Triple-BERT: Do We Really Need MARL for Order Dispatch on Ride-Sharing Platforms?
Zijian Zhao, Sen Li
TL;DR
This work tackles real-time, large-scale order dispatch in ride-sharing by formulating a centralized single-agent reinforcement learning (SARL) approach, Triple-BERT, that leverages action decomposition and a BERT-based network to manage enormous and dynamic action and observation spaces. A two-stage training pipeline—Stage 1 MARL-inspired pre-training (IDDQN) for robust feature extraction, followed by Stage 2 centralized TD3 fine-tuning—addresses data scarcity and coordination challenges. The method introduces a QK-attention mechanism with a normalization strategy to reduce computational load and stabilize learning, and uses a policy gradient–style update to optimize a decomposed joint-action policy.
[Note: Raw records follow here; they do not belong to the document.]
DFT results

transition-state theory on ωB97M-V//r2SCAN+rVV10 run on amorphous Al2O3 with 7.2 OH per nm², reaction [C2H5O]* + Mo(NtBu)2(NMe2)2 → NMe2* + [C2H5O]Mo(NtBu)2(NMe2) (Mo(NtBu)2(NMe2)2 = bis(tert-butylimido)bis(dimethylamido)molybdenum) at a full inhibitor layer of ethanol (bound by EtOH + OH* → C2H5O* + H2O; 5.4 per nm²), less one molecule per cell,, 1.11 nm² cell, gas at 10 Pa (remark: not checked against measurements; crowded by its periodic images; from a constrained structure, not a true saddle; one patch of a glass that a learned potential made; the constraint may raise the top; the slab has a lower form; with estimated vibrations) finished: Arrhenius activation energy of the reaction from the adsorbed state (250 °C) = 1.74 eV, log10 of the rate constant of the reaction from the adsorbed state in s⁻¹ (250 °C) = -8.7
transition-state theory on ωB97M-V//r2SCAN+rVV10 run on amorphous HfO2 with 6.7 OH per nm², reaction [C4H4N]* + HfCl4 → Cl* + [C4H4N]HfCl3 at a full inhibitor layer of pyrrole (bound by pyrrole + OH* → C4H4N* + H2O; 3.3 per nm²), less one molecule per cell,, 1.19 nm² cell, gas at 10 Pa (remark: not checked against measurements; from a constrained structure, not a true saddle; one patch of a glass that a learned potential made; the products lie above the transition state; with estimated vibrations) finished: Arrhenius activation energy of the reaction from the adsorbed state (250 °C) = 1.37 eV, log10 of the rate constant of the reaction from the adsorbed state in s⁻¹ (250 °C) = -0.1, log10 of the reaction probability per collision (250 °C) = 0.0
transition-state theory on rev-vdW-DF2//r2SCAN+rVV10 run on bare TiN(100), reaction [CH3O]* + Hf(NMe2)4 → NMe2* + [CH3O]Hf(NMe2)3 (Hf(NMe2)4 = tetrakis(dimethylamido)hafnium) at a full inhibitor layer of trimethoxy(propyl)silane (bound by Si(nPr)(OMe)3 → SiC5H13O2* + CH3O*; 1.7 per nm²), less one molecule per cell,, 1.78 nm² cell, gas at 10 Pa (remark: not checked against measurements; from a constrained structure, not a true saddle; its electronic state is in doubt; the constraint may raise the top; the products lie above the transition state; with estimated vibrations) finished: Arrhenius activation energy of the reaction from the adsorbed state (250 °C) = 0.44 eV, log10 of the rate constant of the reaction from the adsorbed state in s⁻¹ (250 °C) = 3.6, log10 of the reaction probability per collision (250 °C) = -8.0
transition-state theory on optB88-vdW//r2SCAN+rVV10 run on clean ruthenium (0001) surface, reaction Ta(NMe2)5 → C10H29N5Ta* + H* (by C-H scission; Ta(NMe2)5 = pentakis(dimethylamido)tantalum) at a full inhibitor layer of (dimethylamino)trimethylsilane (bound by SiMe3(NMe2) → SiC5H14N* + ½ H2; 1.9 per nm²), 1.57 nm² cell, gas at 10 Pa (remark: not checked against measurements; an unconfirmed saddle; the inhibitors move aside, over an unknown barrier; with estimated vibrations) finished: Arrhenius activation energy of the reaction from the adsorbed state (250 °C) = 0.60 eV, log10 of the rate constant of the reaction from the adsorbed state in s⁻¹ (250 °C) = 3.8, log10 of the reverse rate constant in s⁻¹ (250 °C) = 12.9, log10 of the reaction probability per collision (250 °C) = -9.3
transition-state theory on optB88-vdW//r2SCAN+rVV10 run on clean copper (111) surface, reaction HfCl4 → HfCl3* + Cl* at a full inhibitor layer of butylamine (bound by BuNH2 → C4H10N* + ½ H2; 6.1 per nm²), 1.48 nm² cell, gas at 10 Pa (remark: not checked against measurements; an inhibitor lifts off the surface, over an unknown barrier; from a constrained structure, not a true saddle; includes a rearrangement of the surface; the inhibitors move aside, over an unknown barrier; with estimated vibrations) finished: Arrhenius activation energy of the reaction from the adsorbed state (250 °C) = 0.62 eV, log10 of the rate constant of the reaction from the adsorbed state in s⁻¹ (250 °C) = 6.8, log10 of the forward rate per site in s⁻¹, ignoring the reverse reaction (250 °C) = -2.8
transition-state theory on ωB97M-V//r2SCAN+rVV10 run on amorphous SiO2 with 4.1 Si-CH3 per nm², reaction Mo(CO)6 → Mo(CO)5* + CO, 1.45 nm² cell, gas at 10 Pa (remark: r2SCAN+rVV10 missed its lab check on sticking probabilities; may include the release of crowding strain; one patch of a glass that a learned potential made; the slab may have a lower form) finished: Arrhenius activation energy of the reaction from the adsorbed state (250 °C) = 1.23 eV, log10 of the rate constant of the reaction from the adsorbed state in s⁻¹ (250 °C) = 1.9, log10 of the reverse rate constant in s⁻¹ (250 °C) = 8.7, log10 of the reaction probability per collision (250 °C) = -10.2
transition-state theory on rev-vdW-DF2//r2SCAN+rVV10 run on amorphous Si3N4 with 4.3 NH2 and 4.3 NH per 100 Å² of surface, reaction [C5H9O2]* + Mo(CO)6 → [C5H9O2]Mo(CO)5* + CO at a full inhibitor layer of pivalic acid (bound by tBuCOOH + NH2* → C5H9O2* + NH3; 3.4 per nm²), less one molecule per cell,, 1.16 nm² cell, gas at 10 Pa (remark: not checked against measurements; its edge-sharing tetrahedra may be unusually reactive; one patch of a glass that a learned potential made; the slab has a lower form; with estimated vibrations) finished: Arrhenius activation energy of the reaction from the adsorbed state (250 °C) = 1.46 eV, log10 of the rate constant of the reaction from the adsorbed state in s⁻¹ (250 °C) = -1.4, log10 of the reverse rate constant in s⁻¹ (250 °C) = 8.5, log10 of the reaction probability per collision (250 °C) = -14.0
transition-state theory on optB88-vdW//r2SCAN+rVV10 run on bare W(110), reaction AlMe3 → AlMe2* + Me* (AlMe3 = trimethylaluminium) at a full inhibitor layer of butanethiol (bound by BuSH → C4H9* + S* + ½ H2; 2.7 per nm²), 1.48 nm² cell, gas at 10 Pa (remark: not checked against measurements; from a constrained structure, not a true saddle; the inhibitors move aside, over an unknown barrier; the top may be a constrained point on the way into the layer; with estimated vibrations) finished: Arrhenius activation energy of the reaction from the adsorbed state (250 °C) = 0.98 eV, log10 of the rate constant of the reaction from the adsorbed state in s⁻¹ (250 °C) = 6.0, log10 of the reverse rate constant in s⁻¹ (250 °C) = 6.9, log10 of the forward rate per site in s⁻¹, ignoring the reverse reaction (250 °C) = 1.1
transition-state theory on r2SCAN+rVV10 run on bare C54-TiSi2(001), reaction HfCl4 → HfCl3* + Cl* at a full inhibitor layer of acetylacetone (enol) (bound by Hacac → C5H7O2* + H*; 2.6 per nm²), 1.57 nm² cell, gas at 10 Pa (remark: not checked against measurements; an unconfirmed saddle; other bonds change too; the inhibitors move aside, over an unknown barrier; the slab has a lower form; with estimated vibrations) finished: Arrhenius activation energy of the reaction from the adsorbed state (250 °C) = 0.97 eV, log10 of the prefactor of the reaction from the adsorbed state in s⁻¹ (250 °C) = 13.1, log10 of the rate constant of the reaction from the adsorbed state in s⁻¹ (250 °C) = 3.7, log10 of the reverse rate constant in s⁻¹ (250 °C) = 9.1, log10 of the forward rate per site in s⁻¹, ignoring the reverse reaction (250 °C) = -5.2
transition-state theory on HSE06-D3(BJ)//r2SCAN+rVV10 run on hydroxylated ZrO2(-111) in the monoclinic phase, with 4.5 bridging OH/nm², reaction C4H12NOSi* + H2O → C4H13NOSi + OH* at a full inhibitor layer of bis(dimethylamino)dimethylsilane (bound by SiMe2(NMe2)2 + H* → SiC4H12N* + C2H7N; 2.3 per nm²), 1.33 nm² cell, gas at 10 Pa (remark: r2SCAN+rVV10 missed its lab check on layers' densities and losses; a higher saddle may lie on the way) finished: Arrhenius activation energy of the reaction from the adsorbed state (250 °C) = 1.48 eV, log10 of the rate constant of the reaction from the adsorbed state in s⁻¹ (250 °C) = -1.6, log10 of the reverse rate constant in s⁻¹ (250 °C) = 3.1, log10 of the reaction probability per collision (250 °C) = -10.2
transition-state theory on r2SCAN+rVV10 run on Cu2O(100) with 5.6 bridging OH per nm² (a model of copper's native oxide), carrying the product of Ru(EtCp)2 → C14H17Ru* + H* (by C-H scission, and then H2O leaves to the gas, taking the surface's OH with it), reaction Ru(EtCp)(C7H8)* + H2 → RuH(C7H8)* + EtCpH, 1.43 nm² cell, gas at 10 Pa (remark: not checked against measurements; the precursor's own reaction is doubtful; the reference surface relaxed to a lower form; the surface rearranged as it relaxed) finished: Arrhenius activation energy of the reaction from the adsorbed state (250 °C) = 1.80 eV, log10 of the prefactor of the reaction from the adsorbed state in s⁻¹ (250 °C) = 11.1, log10 of the rate constant of the reaction from the adsorbed state in s⁻¹ (250 °C) = -6.2, log10 of the reverse rate constant in s⁻¹ (250 °C) = 12.7, Arrhenius activation energy of desorption of the gaseous product (250 °C) = 0.77 eV, log10 of the prefactor of desorption of the gaseous product in s⁻¹ (250 °C) = 18.7
transition-state theory on rev-vdW-DF2//r2SCAN+rVV10 run on amorphous Ta2O5 surface with an OH density of 4.7 nm⁻², reaction O-H* + Ru(EtCp)2 → O-Ru(EtCp)* + EtCpH (Ru(EtCp)2 = bis(ethylcyclopentadienyl)ruthenium) at a full inhibitor layer of aniline (bound by aniline + OH* → C6H6N* + H2O; 3.9 per nm²), less one molecule per cell,, 1.27 nm² cell, gas at 10 Pa (remark: not checked against measurements; crowded by its periodic images; from a constrained structure, not a true saddle; one patch of a glass that a learned potential made; the slab has a lower form; with estimated vibrations) finished: Arrhenius activation energy of the reaction from the adsorbed state (250 °C) = 1.09 eV, log10 of the rate constant of the reaction from the adsorbed state in s⁻¹ (250 °C) = 1.6, log10 of the forward rate per site in s⁻¹, ignoring the reverse reaction (250 °C) = -7.3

On a real-world Manhattan dataset, Triple-BERT outperforms state-of-the-art MARL baselines in served orders and pickup times, while maintaining practical inference latency, illustrating scalability and potential for practical deployment in large ride-sharing platforms.
Abstract
On-demand ride-sharing platforms, such as Uber and Lyft, face the intricate real-time challenge of bundling and matching passengers-each with distinct origins and destinations-to available vehicles, all while navigating significant system uncertainties. Due to the extensive observation space arising from the large number of drivers and orders, order dispatching, though fundamentally a centralized task, is often addressed using Multi-Agent Reinforcement Learning (MARL). However, independent MARL methods fail to capture global information and exhibit poor cooperation among workers, while Centralized Training Decentralized Execution (CTDE) MARL methods suffer from the curse of dimensionality. To overcome these challenges, we propose Triple-BERT, a centralized Single Agent Reinforcement Learning (MARL) method designed specifically for large-scale order dispatching on ride-sharing platforms. Built on a variant TD3, our approach addresses the vast action space through an action decomposition strategy that breaks down the joint action probability into individual driver action probabilities. To handle the extensive observation space, we introduce a novel BERT-based network, where parameter reuse mitigates parameter growth as the number of drivers and orders increases, and the attention mechanism effectively captures the complex relationships among the large pool of driver and orders. We validate our method using a real-world ride-hailing dataset from Manhattan. Triple-BERT achieves approximately an 11.95% improvement over current state-of-the-art methods, with a 4.26% increase in served orders and a 22.25% reduction in pickup times. Our code, trained model parameters, and processed data are publicly available at the repository https://github.com/RS2002/Triple-BERT .